Freedman was raised in Los Angeles by his parents, Alicia Krug Freedman, a Broadway performer, and Mike Freedman, who worked as a director, producer, and cameraman for ABC for 42 years.[1] [2] [3]
Freedman's education included Hughes Junior High School in Woodland Hills, California. Through his work in the school newspaper, he became published with a regular column in a Los Angeles newspaper at the age of fourteen. Wayne graduated from Chaminade High School 1n 1972, where he participated on the Track Varsity team as a pole vaulter.[4] He worked as an apprentice at KABC-TV while earning a bachelor's degree in political science from the University of California, Los Angeles. He then studied journalism at the University of Missouri, earning a master's degree in 1978.[5]
In the late 1970s Freedman began his television reporting career at WLKY-TV in Louisville, Kentucky before moving to WAVE-TV.[6] Freedman then worked at KDFW-TV in Dallas, Texas and then moved to San Francisco in 1981 to work for KRON-TV.[6] He also worked for the CBS News morning show for a year and a half.[6]
In 1991, he began his tenure at KGO-TV[6] and during his career, his coverage included Russia in 1992 and Hurricane Katrina.[7] Following the September 11, 2001 attacks, he traveled across the United States by train, speaking with people along the way to Ground Zero.[8] In 2006 he repeated this trip to mark the five-year anniversary of the attack.

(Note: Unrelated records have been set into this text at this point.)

Simulation summary

Calculations on amorphous SiAlON (23.5 at.% Si, 15.6 at.% Al, 42 at.% O and 18.9 at.% N) with r2SCAN+rVV10 (remark: a learned potential made the glass) yield a density of 2.85 g/cc.
With r2SCAN+rVV10, we obtain for amorphous AlZrON (28.2 at.% Al, 11 at.% Zr, 54.2 at.% O and 6.7 at.% N) (remark: a learned potential made the glass) a density of 3.931 g/cc, a Young's modulus (Y) of 156.436 GPa, an average coordination number of the cations of 4.962, an avg. bond length of 1.928 Å and a formation energy E_f of -3.104 eV atom⁻¹.
With r2SCAN+rVV10, we obtain for amorphous hafnium aluminum oxide (Al/(Hf+Al) = 0.47) (remark: a learned potential made the glass) a density of 7.025 g/cc, a Young's modulus (Y) of 153.227 GPa, an average coordination number of the cations of 5.593, an avg. bond length of 1.990 Å and a formation energy E_f of -3.504 eV atom⁻¹.
With r2SCAN+rVV10, we obtain for amorphous bismuth titanium lanthanum oxide (Ti/(Bi+Ti+La) = 0.29, La/(Bi+Ti+La) = 0.18) (remark: a learned potential made the glass) a density of 7.119 g/cc, a Young's modulus (Y) of 61.188 GPa, an average coordination number of the cations of 5.566, an avg. bond length of 2.240 Å and a formation energy E_f of -2.405 eV atom⁻¹.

As1 Cs1 H2 O4 (Fdd2, #43)
functional: r²SCAN
quadrupole coupling size (H): 0.139 MHz
highest NQR line (H): 0.109 MHz
field gradient Vzz (As): -9.60 ×10²¹ V/m²
field gradient's asymmetry (As): 0.58
quadrupole coupling size (As): 72.2 MHz
highest NQR line (As): 38.1 MHz

InCrO4F (C2/m)
functional: r²SCAN
quadrupole coupling size (Cr): 3.75 MHz
highest NQR line (Cr): 1.90 MHz
field gradient Vzz (F): 8.03 ×10²¹ V/m²
field gradient's asymmetry (F): 0.88

I4 O12 Zr1 (P4/n, #85)
functional: r2SCAN+rVV10
quadrupole coupling size (I): 926 MHz
highest NQR line (I): 275 MHz

Bi1 Cl1 O2 Sr1 (Cmcm, #63)
functional: r²SCAN
quadrupole coupling size (Bi): 434 MHz
highest NQR line (Bi): 71.7 MHz
field gradient Vzz (O): 5.72 ×10²¹ V/m²
field gradient's asymmetry (O): 0.80
quadrupole coupling size (O): 3.54 MHz
highest NQR line (O): 0.967 MHz

As2 Au1 Ni1 (P-3m1, #164)
functional: r²SCAN
quadrupole coupling size (As): 28.1 MHz
highest NQR line (As): 14.1 MHz

In3 Mg2 Zn2 (Cmmm, #65)
functional: r²SCAN
quadrupole coupling size (Zn): 15.7 MHz
highest NQR line (Zn): 4.46 MHz

F6 K1 Na1 Nb1 (C2/c, #15)
functional: r²SCAN
quadrupole coupling size (Na): 1.07 MHz
highest NQR line (Na): 0.533 MHz
field gradient Vzz (Nb): -13.5 ×10²¹ V/m²
field gradient's asymmetry (Nb): 0.50
quadrupole coupling size (Nb): 104 MHz
highest NQR line (Nb): 17.0 MHz

Sr4Nb3VO12 (Im-3m)
functional: r2SCAN+U
quadrupole coupling size (Nb): 53.0 MHz
highest NQR line (Nb): 8.83 MHz
field gradient Vzz (V): 0.00 ×10²¹ V/m²

Au2 Ba1 O2 (I4₁/amd, #141)
functional: r²SCAN
quadrupole coupling size (O): 5.27 MHz
highest NQR line (O): 1.56 MHz

Mn1 Ni1 O6 Tb2 (P2₁/c, #14)
functional: r2SCAN+U
quadrupole coupling size (Mn): 9.92 MHz
highest NQR line (Mn): 2.85 MHz

B2 Ca1 F8 (C2/m, #12)
functional: r²SCAN
quadrupole coupling size (B): 0.624 MHz
highest NQR line (B): 0.312 MHz

Hf3Mn2In3 (P-62m)
functional: r²SCAN
quadrupole coupling size (Mn): 2.30 MHz
highest NQR line (Mn): 0.689 MHz
field gradient Vzz (In): -10.5 ×10²¹ V/m²
field gradient's asymmetry (In): 0.50
quadrupole coupling size (In): 195 MHz
highest NQR line (In): 31.9 MHz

DFT results

Calculations on intermetallic NiAgIn3(11-20) surface (P3m1) (film 7.0 angstroms in thickness) with GGA-PBEsol (remark: doubtful: it includes the strain energy of another functional's geometry) yield a γ_surf of 0.8 J/m². Calculations on the (110) surface plane of HfZrC2 (hafnium zirconium carbide) (P4/mmm) (film 4.6 angstroms in thickness) with PW91 (remark: doubtful: it includes the strain energy of another functional's geometry) yield a γ_surf of 1.7 J/m². Calculations on rock salt rubidium hydride(110) surface (film 12.6 angstroms in thickness) with GGA-PBE (remark: doubtful: it includes the strain energy of another functional's geometry) yield a γ_surf of 0.2 J/m². Calculations on 2H Cu3Al martensite(001) surface (film 9.1 angstroms in thickness) with GGA-PBE yield a γ_surf of 1.3 J/m². Calculations on intermetallic Ca2Au2Pb(100) surface (P4/mbm) (film 7.9 angstroms in thickness) with GGA-PBEsol yield a γ_surf of 0.9 J/m². With PET-OMat-S (machine-learned potential), we obtain for the (001) surface plane of Ta2VC3 (tantalum vanadium carbide) (Immm) (film 9.2 angstroms in thickness) a γ_surf of 2.9 J/m². With GGA-PBEsol, we obtain for GeSi4C(010) surface (Imm2) (film 5.4 angstroms in thickness) a γ_surf of 1.2 J/m². Calculations on intermetallic FePd2Ni4(100) surface (C2/m) (film 4.2 angstroms in thickness) with GGA-PBEsol yield a γ_surf of 2.2 J/m². Calculations on platinum ditelluride(10-10) surface (P-3m1) (film 7.0 angstroms in thickness) with PET-MAD-S 1.6 (machine-learned potential) yield a γ_surf of 0.5 J/m². With GGA-PBEsol, we obtain for the (100) surface plane of TiPdSi2 (titanium palladium silicide) (Pmn21) (film 7.8 angstroms in thickness) a γ_surf of 1.4 J/m². Calculations on the (100) surface plane of KNi2Se2 (potassium nickel selenide) (I4/mmm) (film 7.7 angstroms in thickness) with DFT-LDA (remark: doubtful: it includes the strain energy of another functional's geometry) yield a γ_surf of 0.5 J/m². With GGA-PBEsol, we obtain for B2 cobalt monoaluminide(110) surface (Pm-3m) (film 12.0 angstroms in thickness) a γ_surf of 2.4 J/m². With GGA-PBE, we obtain for the (110) surface of CsLiCrO4 (F-43m) (5.8 Å film) (remark: doubtful) a γ_surf of 0.2 J/m². With GGA-PBE, we obtain for AlBN2(11-20) surface (R3m) (film 7.2 angstroms in thickness) a γ_surf of 1.1 J/m². Calculations on distrontium copper trioxide(001) surface (Immm) (film 6.3 angstroms in thickness) with optB86b-vdW (remark: doubtful: it includes the strain energy of another functional's geometry) yield a γ_surf of 0.8 J/m². Calculations on fcc indium metal(110) surface (film 10.1 angstroms in thickness) with PET-OMAD-S (machine-learned potential) yield a γ_surf of 0.5 J/m². Measurements on In (I4/mmm) find a mean surface energy of 0.674 J/m² (high temperature, near melting point). With GGA-PBE, we obtain for TaGeSi(0001) surface (P3212) (film 8.9 angstroms in thickness) a γ_surf of 2.0 J/m². Calculations on the (0001) surface plane of InGaO3 (indium gallium oxide) (R-3) (film 14.3 angstroms in thickness) with PBE+D3(BJ) (remark: doubtful: it includes the strain energy of another functional's geometry) yield a γ_surf of 1.4 J/m². Calculations on intermetallic Ag3Pt(111) surface (Pm-3m) (film 9.3 angstroms in thickness) with DFT-LDA yield a γ_surf of 1.5 J/m². Calculations on the (0001) surface of TaGe2 (P6222) (4.5 Å film) with GGA-PBEsol yield a γ_surf of 1.8 J/m². Calculations on GeSiO4(100) surface (Pmn21) (film 6.9 angstroms in thickness) with DFT-LDA yield a γ_surf of 2.8 J/m². With PET-OMAD-S (machine-learned potential), we obtain for intermetallic LaAu(010) surface (Cmcm) (film 22.7 angstroms in thickness) a γ_surf of 0.6 J/m². Calculations on titanium monoaluminide(11-20) surface (P-6m2) (film 8.6 angstroms in thickness) with GGA-PBE yield a γ_surf of 1.5 J/m². With GGA-PBE, we obtain for intermetallic Zr4PtZn(100) surface (C2/m) (film 21.4 angstroms in thickness) (remark: doubtful: it includes the strain energy of another functional's geometry) a γ_surf of 2.2 J/m². With DFT-LDA, we obtain for chromium(III) phosphide(11-20) surface (P63/mmc) (film 7.6 angstroms in thickness) (remark: doubtful) a γ_surf of 2.3 J/m². With r²SCAN, we obtain for the (11-20) surface plane of Cd4ZnTe5 (cadmium zinc telluride) (R3m) (film 9.1 angstroms in thickness) a γ_surf of 0.3 J/m². With DFT-LDA, we obtain for dilithium cuprate(010) surface (Immm) (film 5.4 angstroms in thickness) a γ_surf of 0.8 J/m². With GGA-PBEsol, we obtain for intermetallic Mg3Cd(0001) surface (P63/mmc) (film 7.6 angstroms in thickness) (remark: doubtful: it includes the strain energy of another functional's geometry) a γ_surf of 0.6 J/m². Calculations on SnPb3Se2Te2(100) surface (C2/m) (film 14.4 angstroms in thickness) with vdW-DF-C09 (remark: doubtful: it includes the strain energy of another functional's geometry) yield a γ_surf of 0.6 J/m². Calculations on the (11-20) surface plane of brizziite (sodium metaantimonate) (film 5.3 angstroms in thickness) with DFT-LDA (remark: doubtful: it includes the strain energy of another functional's geometry) yield a γ_surf of 1.2 J/m². With GGA-PBE, we obtain for SnSiO4(100) surface (I-4) (film 5.3 angstroms in thickness) a γ_surf of 0.6 J/m². With GGA-PBEsol, we obtain for Ta2CN(100) surface (Imm2) (film 7.4 angstroms in thickness) a γ_surf of 3.1 J/m².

DFT results

Task: estimate the DFT (PBEsol) result for SrPdCuGe2 (I-4m2, #119) (pressure: 16 GPa).
Answer: DOS near E_F (about ±0.2 eV) 0.448 states/eV per atom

Freedman is the author of a book, It Takes More Than Good Looks To Succeed In Television Reporting, first published in 2003.[5] In a 2005 review for Journalism & Mass Communication Educator, Lee Hood writes, "Freedman, one of the pre-eminent feature reporters in the country, effectively weaves examples from more than a quarter century of experience in local news (he is now at KGO in San Francisco) and network news (CBS) to illustrate important points about the art of television news reporting."[9] In 2011, his book had been assigned in courses at 50 universities.[5]
Freedman also wrote articles for the Golf Writers Association of America and wrote for the Northern California Golf Guide at KGO-TV.[7]
In 2021, he announced his retirement from KGO-TV.
In 1999, Freedman was featured in the short documentary Wayne Freedman's Notebook by Aaron Lubarsky. In a review for the Chicago Tribune, Steve Johnson writes, "At less than 30 minutes, "Wayne Freedman's Notebook" only suggests what it might have been, an in-depth profile of a haunted but admirable figure and a damning portrait of local TV news painted from an unusual perspective. But it is a vivid and worthwhile illumination of one man with a soul trying to survive within the strictures of a limiting medium."[11]
He lives in Marin County, California. In 2021, he said he plans to move to North Carolina with his wife.